Sportingly, the fans waited until half-time to boo the players but they could have started a lot earlier. Between the two Croatia goals, England missed their one decent chance, Shaun Wright-Phillips shooting straight against Stipe Pletikosa. Beckham and Jermain Defoe came on at half-time and it was the Spurs man who had the immediate effect. Josip Simunic got a handful of Defoe's jersey in the area and the linesman signalled a foul.

It was a laughable penalty but up stepped Lampard to score and the chase was on. On 65 minutes Beckham's cross was chested down by Crouch and volleyed past Pletikosa.

They were back from the dead, except there was another twist in the tale. Carson had saved well from Olic, Bridge had conspired to hit his own bar then substitute Petric struck the decisive goal. Croatia kept forcing England back and on 77 minutes Petric hit a low drive that beat Carson.

The best team had won.
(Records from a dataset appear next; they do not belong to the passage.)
Simulation summary

LaPbSbO6(11-20) surface (space group No. 149), 10.9 Å slab
functional: HSE
calculated energy band gap: 3.25 eV

AuCu2Sn3 (space group P-3m1), (10-10) surface, 10.9 Å film
functional: HSE
calculated energy band gap: 0.00 eV

Mg4La2PtCu intermetallic (space group No. 38)
functional: HSE
calculated energy band gap: 0.00 eV

MnBiS2Br (space group C2/m), (100) surface, 6.2 Å film
functional: HISS
remark: not the ground state
calculated energy band gap: 1.60 eV

Ti8In (space group I4/mmm), (001) surface, 7.8 Å film
functional: HISS
calculated energy band gap: 0.00 eV

Ti3TaRu2 intermetallic (space group No. 123), (110) surface, 4.3 Å slab
functional: HSE
calculated energy band gap: 0.00 eV

Co2Pt3 intermetallic (space group No. 139)
functional: HSE
calculated energy band gap: 0.00 eV

barium lead oxide (BaPbO2) (space group No. 26)
functional: DSH
calculated energy band gap: 2.89 eV

Zr4SeS7 (space group No. 160)
functional: evGW0@r2SCAN
calculated energy band gap: 1.31 eV

Mg2Sc2Zr (space group I4/mmm)
functional: HSE
calculated energy band gap: 0.00 eV

Ca3Pd2Au intermetallic, (110)-oriented slab, thickness ≈ 7 Å, Ag substituted for the outermost Au
functional: GGA-PBEsol
calculated energy band gap: 0.00 eV

Ti3PdNi2 intermetallic (space group No. 123)
functional: HSE
calculated energy band gap: 0.00 eV

zirconium nickel antimonide (Zr2Ni2Sb) (space group No. 127)
functional: HSEsol
calculated energy band gap: 0.00 eV

GaAl5As4Sb2 (space group No. 8)
functional: HSE
calculated energy band gap: 0.40 eV

BaSr2Mg2In2 intermetallic (space group No. 166), (11-20) surface, 5.2 Å slab
functional: GGA-PBEsol
calculated energy band gap: 0.00 eV

Fe (iron) (space group No. 191)
functional: GGA-PBEsol
remark: doubtful
calculated energy band gap: 0.00 eV
observed: Fe (Im-3m): band gap 0 eV (a metal, no gap)

GeSb2Se2Te2(10-11) surface (space group No. 166), 3.5 Å slab
functional: GGA-PBEsol
calculated energy band gap: 0.00 eV

Au8InSn2 intermetallic (space group No. 12), (001) surface, 12.9 Å slab
functional: HSE
calculated energy band gap: 0.00 eV

HfSTe (space group No. 10), freestanding sheet, thickness 1 layer
functional: rVV10
calculated energy band gap: 0.00 eV

Sc2Ru3Al intermetallic (space group No. 65), (100) surface, 10.8 Å slab
functional: MS-B86bl
calculated energy band gap: 0.00 eV

KCuTe, (11-20) film, about 11 Å thick (on the ordered crystal's own axes), with Na for the outermost K
functional: HSE
calculated energy band gap: 2.14 eV

Pt2Au3Ag2 intermetallic (space group No. 12), (001) surface, 17.0 Å slab
functional: HSE
calculated energy band gap: 0.00 eV

ZrPt6Zn5 intermetallic (space group No. 65), (010) surface, 18.0 Å slab
functional: HISS
calculated energy band gap: 0.00 eV

LiTl2GaF6 (space group P-3m1), (11-20) surface, 11.7 Å film
functional: HSE
calculated energy band gap: 6.07 eV

Sr2Au intermetallic (space group No. 58), (001) surface, 9.0 Å slab
functional: HSE
calculated energy band gap: 0.00 eV

TaNb2VC2 (space group P3m1), (11-20) surface, 7.7 Å film
functional: HISS+SOC
calculated energy band gap: 0.00 eV

zinc-blende boron arsenide(110) surface, 16.9 Å slab
functional: HSE06@PBE
calculated energy band gap: 1.06 eV
observed: BAs (cubic, F-43m): band gap 2.1 eV (single crystal, (110) face, approximate, interior of cleaved surface, p-type, possible tip-induced band bending, scanning tunnelling spectroscopy)

Ti4WRu3 intermetallic (space group No. 123), (110) surface, 8.6 Å slab
functional: r²SCAN
calculated energy band gap: 0.00 eV

Ge5Si3C2(100) surface (space group No. 44), 3.6 Å slab
functional: HSE
calculated energy band gap: 0.00 eV

CaAg2TeSe4 (space group Imma), (110) surface, 8.5 Å film
functional: r2SCAN+rVV10
calculated energy band gap: 0.20 eV

barium manganese ruthenium phosphide (BaMnRuP2) (space group No. 119), (100) surface, 3.9 Å slab
functional: WC
calculated energy band gap: 0.00 eV

Cu2HPS4 (space group No. 1)
functional: DD-r2SCANH
calculated energy band gap: 2.36 eV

And new Wembley was christened in the old-fashioned way: with the broken reputation of an England manager.

England (4-5-1): Carson (Aston Villa); Richards (Manchester City), Campbell (Portsmouth), Lescott (Everton), Bridge (Chelsea); Wright-Phillips, Lampard (Chelsea), Barry (Aston Villa), Gerrard (Liverpool) J Cole (Chelsea); Crouch (Liverpool). Substitutes used: Defoe (Tottenham) for Barry, h-t; Beckham (LA Galaxy) for Wright-Phillips, h-t; Bent (Tottenham) for Cole, 80.

Croatia (4-4-2): Pletikosa (Spartak Moscow); Simic (Milan), R Kovac (Borussia Dortmund), Josip Simunic (Hertha Berlin), Corluka (Manchester City); N Kovac (Salzburg), Srna (Shakhtar Donetsk), Modric (Dynamo Zagreb), Kranjcar (Portsmouth); Eduardo (Arsenal), Olic (Hamburg). Substitutes used: Petric (Borussia Dortmund), for Eduardo, 69; Pranjic (Heerenveen) for Kranjcar, 75; Rakitic (Schalke) for Olic, 84.

Referee: P Frojdfeldt (Sweden).

Group E

FINAL TABLE:

P/W/D/L/F/A/GD/PTS

Croatia (Q) 12/9/2/1/28/8/21/29

Russia (Q) 12/7/3/2/18/7/11/24

England 12/7/2/3/24/7/17/23

Israel 12/7/2/3/20/12/8/23

Macedonia 12/4/2/6/12/12/0/14

Estonia 12/2/1/9/5/21/-16/7

Andorra 12/0/0/12/2/42/-40/0

WHO'S GOING TO EURO 2008

Austria, Switzerland, Poland, Portugal, Italy, France, Greece, Turkey, Cz Rep, Germany, Croatia, Russia, Spain, Sweden, Romania, Netherlands.

The draw for the championship takes place on Sunday 2 December in Lucerne. The tournament, hosted by Austria and Switzerland, runs from 7-29 June.